I was engaged 2 times, and never married, I dodged the bullet, I would have been miserably married had I gone threw with it. I walked/ran away, not them. And had another 2 relationships before I met my relationship now. 5 relationships that lasted from shortest 7 months (was abusive), to longest 5 years (simple vanilla expierience). All monogamous in the last 18 years. And was single for an accumulation of about 6 of those years too. When I broke up with my last relationship, was for good valid reasons, but I have reasons it lasted so long as well. But 1 main reason was from the time I started dating him depression set in. We weren't compatible and I tried to convince myself we could make it work anyways. I broke up with him because I was once so much happier a person and loved life my way, and I lost that being in a relationship with him, my zest for life was gone.
What people tend to forget in relationships is, it's building eachother up. When it becomes more one sided, someone's being left out. A relationship is not built in the bedroom alone, but enjoying life together, and finding someone you are compatible with. I need to be as happy in my relationship, as I am when I am single, if not more so. Yes relationships go threw tough times, but being there for eachother in those tough times is the staying power. But some people just aren't worth the effort to stay together.

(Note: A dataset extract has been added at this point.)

Computed values

When the Co-Pt-Cu compound CoPt$_{3}$Cu$_{2}$ (Pmm2, #25) is calculated with PET-OMat-S (machine-learned potential), the energy of formation is 0.0 eV per atom.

Thankfully I have that now. He was 46, and I was 39 when we started our relationship, it's not been that long, but we are compatible, seemingly eachothers darkest, and purest fantasies actualized. We needed to go threw what didn't work in our lives to find what did. It takes learning from past relationships, and growing from them, not carrying past trauma into the new relationship. Yes I have traumas I have been threw that my now relationship helps me deal with when insecurities arise. Part of growing older, is learning to heal ourselves from our past. And not settling for people who take away from our personal growth, but grow with us. But learning from our own mistakes as well. It takes 2 to make a relationship work, and only 1 to end it.